Every line below should be given again without alteration.

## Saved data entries
*** Begin section ***
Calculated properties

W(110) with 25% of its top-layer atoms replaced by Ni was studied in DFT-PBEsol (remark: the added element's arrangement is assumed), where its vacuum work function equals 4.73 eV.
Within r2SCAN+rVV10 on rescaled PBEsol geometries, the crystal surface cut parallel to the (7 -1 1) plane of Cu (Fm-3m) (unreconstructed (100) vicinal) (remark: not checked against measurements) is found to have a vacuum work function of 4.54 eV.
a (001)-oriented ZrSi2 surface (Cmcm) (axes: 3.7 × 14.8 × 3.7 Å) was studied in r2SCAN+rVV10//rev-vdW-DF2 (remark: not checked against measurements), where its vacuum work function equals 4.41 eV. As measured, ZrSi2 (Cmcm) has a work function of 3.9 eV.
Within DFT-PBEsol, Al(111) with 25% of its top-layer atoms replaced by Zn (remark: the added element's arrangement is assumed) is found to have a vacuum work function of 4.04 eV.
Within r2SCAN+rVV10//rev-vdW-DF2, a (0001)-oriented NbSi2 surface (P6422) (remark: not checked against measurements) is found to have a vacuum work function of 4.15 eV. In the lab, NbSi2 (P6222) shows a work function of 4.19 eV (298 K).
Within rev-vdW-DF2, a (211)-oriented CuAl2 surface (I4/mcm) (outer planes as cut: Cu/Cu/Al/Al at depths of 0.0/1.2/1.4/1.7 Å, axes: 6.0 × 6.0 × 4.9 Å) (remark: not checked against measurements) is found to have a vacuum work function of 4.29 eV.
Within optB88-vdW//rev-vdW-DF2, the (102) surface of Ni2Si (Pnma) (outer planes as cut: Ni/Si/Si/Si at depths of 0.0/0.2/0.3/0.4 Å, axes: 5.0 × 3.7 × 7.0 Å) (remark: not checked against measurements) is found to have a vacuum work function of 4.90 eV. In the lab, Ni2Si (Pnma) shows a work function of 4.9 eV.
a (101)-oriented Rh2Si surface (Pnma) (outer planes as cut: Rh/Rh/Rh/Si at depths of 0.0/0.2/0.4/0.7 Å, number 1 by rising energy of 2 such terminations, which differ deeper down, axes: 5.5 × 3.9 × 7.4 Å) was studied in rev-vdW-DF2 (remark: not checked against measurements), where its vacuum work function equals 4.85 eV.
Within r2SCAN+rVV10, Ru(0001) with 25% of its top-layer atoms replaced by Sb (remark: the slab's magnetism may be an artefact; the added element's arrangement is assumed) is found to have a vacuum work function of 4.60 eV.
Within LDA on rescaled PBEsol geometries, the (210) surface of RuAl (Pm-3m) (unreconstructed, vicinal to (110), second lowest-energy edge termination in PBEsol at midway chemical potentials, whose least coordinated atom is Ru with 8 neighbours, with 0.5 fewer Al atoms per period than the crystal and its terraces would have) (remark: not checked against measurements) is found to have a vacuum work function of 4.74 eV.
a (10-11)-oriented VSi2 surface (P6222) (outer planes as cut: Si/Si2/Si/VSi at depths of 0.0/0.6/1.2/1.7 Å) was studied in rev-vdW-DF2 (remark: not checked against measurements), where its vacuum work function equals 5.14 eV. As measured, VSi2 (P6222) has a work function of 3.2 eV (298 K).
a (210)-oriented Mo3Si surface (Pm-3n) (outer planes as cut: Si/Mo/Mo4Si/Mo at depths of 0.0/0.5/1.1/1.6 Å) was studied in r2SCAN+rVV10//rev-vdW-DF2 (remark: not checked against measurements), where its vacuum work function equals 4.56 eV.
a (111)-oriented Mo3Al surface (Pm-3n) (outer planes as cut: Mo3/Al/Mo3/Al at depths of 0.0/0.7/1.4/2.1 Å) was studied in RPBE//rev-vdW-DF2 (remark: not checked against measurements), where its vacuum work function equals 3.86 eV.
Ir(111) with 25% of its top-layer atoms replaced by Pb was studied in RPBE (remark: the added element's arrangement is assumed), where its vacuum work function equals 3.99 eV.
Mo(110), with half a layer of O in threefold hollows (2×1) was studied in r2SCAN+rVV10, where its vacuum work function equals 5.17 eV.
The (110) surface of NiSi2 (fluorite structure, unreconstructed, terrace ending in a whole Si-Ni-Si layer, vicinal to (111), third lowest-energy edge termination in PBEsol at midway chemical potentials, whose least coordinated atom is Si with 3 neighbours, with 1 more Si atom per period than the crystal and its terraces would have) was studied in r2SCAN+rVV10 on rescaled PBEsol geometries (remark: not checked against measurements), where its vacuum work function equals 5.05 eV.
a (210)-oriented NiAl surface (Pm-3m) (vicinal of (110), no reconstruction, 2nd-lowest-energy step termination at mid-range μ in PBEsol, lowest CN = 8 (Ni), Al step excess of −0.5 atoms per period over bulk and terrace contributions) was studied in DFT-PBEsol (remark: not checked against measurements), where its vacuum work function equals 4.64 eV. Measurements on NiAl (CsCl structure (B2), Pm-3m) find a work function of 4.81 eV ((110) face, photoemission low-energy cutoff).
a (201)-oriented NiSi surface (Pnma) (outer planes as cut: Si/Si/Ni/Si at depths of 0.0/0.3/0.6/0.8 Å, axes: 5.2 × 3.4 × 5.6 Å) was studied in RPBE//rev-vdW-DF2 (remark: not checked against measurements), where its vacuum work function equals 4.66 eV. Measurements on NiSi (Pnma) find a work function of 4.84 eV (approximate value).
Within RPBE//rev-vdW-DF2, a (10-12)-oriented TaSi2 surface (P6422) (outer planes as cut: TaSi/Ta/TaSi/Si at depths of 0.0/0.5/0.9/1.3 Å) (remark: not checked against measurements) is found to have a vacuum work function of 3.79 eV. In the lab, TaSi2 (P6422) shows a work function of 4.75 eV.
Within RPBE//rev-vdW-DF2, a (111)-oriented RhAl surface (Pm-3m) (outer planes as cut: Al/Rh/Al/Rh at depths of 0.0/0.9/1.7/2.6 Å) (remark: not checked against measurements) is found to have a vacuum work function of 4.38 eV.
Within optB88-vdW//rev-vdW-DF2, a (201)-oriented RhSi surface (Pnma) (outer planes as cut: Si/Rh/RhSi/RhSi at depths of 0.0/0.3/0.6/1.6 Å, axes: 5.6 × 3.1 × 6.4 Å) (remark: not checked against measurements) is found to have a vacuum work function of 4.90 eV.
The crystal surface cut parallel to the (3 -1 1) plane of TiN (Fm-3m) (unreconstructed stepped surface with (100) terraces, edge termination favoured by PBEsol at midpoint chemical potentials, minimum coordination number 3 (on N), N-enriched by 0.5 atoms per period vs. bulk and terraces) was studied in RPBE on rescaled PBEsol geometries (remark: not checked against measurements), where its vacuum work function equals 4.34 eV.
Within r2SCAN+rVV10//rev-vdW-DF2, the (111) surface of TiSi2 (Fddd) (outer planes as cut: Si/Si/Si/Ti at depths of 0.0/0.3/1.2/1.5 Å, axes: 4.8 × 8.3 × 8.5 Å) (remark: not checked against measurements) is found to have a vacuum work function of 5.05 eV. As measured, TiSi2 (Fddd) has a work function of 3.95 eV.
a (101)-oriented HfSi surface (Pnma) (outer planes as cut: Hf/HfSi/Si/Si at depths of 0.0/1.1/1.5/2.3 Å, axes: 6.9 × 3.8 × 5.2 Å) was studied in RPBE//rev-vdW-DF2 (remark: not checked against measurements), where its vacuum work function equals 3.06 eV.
*** End section ***
## Task solution
Calculated properties

W(110) with 25% of its top-layer atoms replaced by Ni was studied in DFT-PBEsol (remark: the added element's arrangement is assumed), where its vacuum work function equals 4.73 eV.
Within r2SCAN+rVV10 on rescaled PBEsol geometries, the crystal surface cut parallel to the (7 -1 1) plane of Cu (Fm-3m) (unreconstructed (100) vicinal) (remark: not checked against measurements) is found to have a vacuum work function of 4.54 eV.
a (001)-oriented ZrSi2 surface (Cmcm) (axes: 3.7 × 14.8 × 3.7 Å) was studied in r2SCAN+rVV10//rev-vdW-DF2 (remark: not checked against measurements), where its vacuum work function equals 4.41 eV. As measured, ZrSi2 (Cmcm) has a work function of 3.9 eV.
Within DFT-PBEsol, Al(111) with 25% of its top-layer atoms replaced by Zn (remark: the added element's arrangement is assumed) is found to have a vacuum work function of 4.04 eV.
Within r2SCAN+rVV10//rev-vdW-DF2, a (0001)-oriented NbSi2 surface (P6422) (remark: not checked against measurements) is found to have a vacuum work function of 4.15 eV. In the lab, NbSi2 (P6222) shows a work function of 4.19 eV (298 K).
Within rev-vdW-DF2, a (211)-oriented CuAl2 surface (I4/mcm) (outer planes as cut: Cu/Cu/Al/Al at depths of 0.0/1.2/1.4/1.7 Å, axes: 6.0 × 6.0 × 4.9 Å) (remark: not checked against measurements) is found to have a vacuum work function of 4.29 eV.
Within optB88-vdW//rev-vdW-DF2, the (102) surface of Ni2Si (Pnma) (outer planes as cut: Ni/Si/Si/Si at depths of 0.0/0.2/0.3/0.4 Å, axes: 5.0 × 3.7 × 7.0 Å) (remark: not checked against measurements) is found to have a vacuum work function of 4.90 eV. In the lab, Ni2Si (Pnma) shows a work function of 4.9 eV.
a (101)-oriented Rh2Si surface (Pnma) (outer planes as cut: Rh/Rh/Rh/Si at depths of 0.0/0.2/0.4/0.7 Å, number 1 by rising energy of 2 such terminations, which differ deeper down, axes: 5.5 × 3.9 × 7.4 Å) was studied in rev-vdW-DF2 (remark: not checked against measurements), where its vacuum work function equals 4.85 eV.
Within r2SCAN+rVV10, Ru(0001) with 25% of its top-layer atoms replaced by Sb (remark: the slab's magnetism may be an artefact; the added element's arrangement is assumed) is found to have a vacuum work function of 4.60 eV.
Within LDA on rescaled PBEsol geometries, the (210) surface of RuAl (Pm-3m) (unreconstructed, vicinal to (110), second lowest-energy edge termination in PBEsol at midway chemical potentials, whose least coordinated atom is Ru with 8 neighbours, with 0.5 fewer Al atoms per period than the crystal and its terraces would have) (remark: not checked against measurements) is found to have a vacuum work function of 4.74 eV.
a (10-11)-oriented VSi2 surface (P6222) (outer planes as cut: Si/Si2/Si/VSi at depths of 0.0/0.6/1.2/1.7 Å) was studied in rev-vdW-DF2 (remark: not checked against measurements), where its vacuum work function equals 5.14 eV. As measured, VSi2 (P6222) has a work function of 3.2 eV (298 K).
a (210)-oriented Mo3Si surface (Pm-3n) (outer planes as cut: Si/Mo/Mo4Si/Mo at depths of 0.0/0.5/1.1/1.6 Å) was studied in r2SCAN+rVV10//rev-vdW-DF2 (remark: not checked against measurements), where its vacuum work function equals 4.56 eV.
a (111)-oriented Mo3Al surface (Pm-3n) (outer planes as cut: Mo3/Al/Mo3/Al at depths of 0.0/0.7/1.4/2.1 Å) was studied in RPBE//rev-vdW-DF2 (remark: not checked against measurements), where its vacuum work function equals 3.86 eV.
Ir(111) with 25% of its top-layer atoms replaced by Pb was studied in RPBE (remark: the added element's arrangement is assumed), where its vacuum work function equals 3.99 eV.
Mo(110), with half a layer of O in threefold hollows (2×1) was studied in r2SCAN+rVV10, where its vacuum work function equals 5.17 eV.
The (110) surface of NiSi2 (fluorite structure, unreconstructed, terrace ending in a whole Si-Ni-Si layer, vicinal to (111), third lowest-energy edge termination in PBEsol at midway chemical potentials, whose least coordinated atom is Si with 3 neighbours, with 1 more Si atom per period than the crystal and its terraces would have) was studied in r2SCAN+rVV10 on rescaled PBEsol geometries (remark: not checked against measurements), where its vacuum work function equals 5.05 eV.
a (210)-oriented NiAl surface (Pm-3m) (vicinal of (110), no reconstruction, 2nd-lowest-energy step termination at mid-range μ in PBEsol, lowest CN = 8 (Ni), Al step excess of −0.5 atoms per period over bulk and terrace contributions) was studied in DFT-PBEsol (remark: not checked against measurements), where its vacuum work function equals 4.64 eV. Measurements on NiAl (CsCl structure (B2), Pm-3m) find a work function of 4.81 eV ((110) face, photoemission low-energy cutoff).
a (201)-oriented NiSi surface (Pnma) (outer planes as cut: Si/Si/Ni/Si at depths of 0.0/0.3/0.6/0.8 Å, axes: 5.2 × 3.4 × 5.6 Å) was studied in RPBE//rev-vdW-DF2 (remark: not checked against measurements), where its vacuum work function equals 4.66 eV. Measurements on NiSi (Pnma) find a work function of 4.84 eV (approximate value).
Within RPBE//rev-vdW-DF2, a (10-12)-oriented TaSi2 surface (P6422) (outer planes as cut: TaSi/Ta/TaSi/Si at depths of 0.0/0.5/0.9/1.3 Å) (remark: not checked against measurements) is found to have a vacuum work function of 3.79 eV. In the lab, TaSi2 (P6422) shows a work function of 4.75 eV.
Within RPBE//rev-vdW-DF2, a (111)-oriented RhAl surface (Pm-3m) (outer planes as cut: Al/Rh/Al/Rh at depths of 0.0/0.9/1.7/2.6 Å) (remark: not checked against measurements) is found to have a vacuum work function of 4.38 eV.
Within optB88-vdW//rev-vdW-DF2, a (201)-oriented RhSi surface (Pnma) (outer planes as cut: Si/Rh/RhSi/RhSi at depths of 0.0/0.3/0.6/1.6 Å, axes: 5.6 × 3.1 × 6.4 Å) (remark: not checked against measurements) is found to have a vacuum work function of 4.90 eV.
The crystal surface cut parallel to the (3 -1 1) plane of TiN (Fm-3m) (unreconstructed stepped surface with (100) terraces, edge termination favoured by PBEsol at midpoint chemical potentials, minimum coordination number 3 (on N), N-enriched by 0.5 atoms per period vs. bulk and terraces) was studied in RPBE on rescaled PBEsol geometries (remark: not checked against measurements), where its vacuum work function equals 4.34 eV.
Within r2SCAN+rVV10//rev-vdW-DF2, the (111) surface of TiSi2 (Fddd) (outer planes as cut: Si/Si/Si/Ti at depths of 0.0/0.3/1.2/1.5 Å, axes: 4.8 × 8.3 × 8.5 Å) (remark: not checked against measurements) is found to have a vacuum work function of 5.05 eV. As measured, TiSi2 (Fddd) has a work function of 3.95 eV.
a (101)-oriented HfSi surface (Pnma) (outer planes as cut: Hf/HfSi/Si/Si at depths of 0.0/1.1/1.5/2.3 Å, axes: 6.9 × 3.8 × 5.2 Å) was studied in RPBE//rev-vdW-DF2 (remark: not checked against measurements), where its vacuum work function equals 3.06 eV.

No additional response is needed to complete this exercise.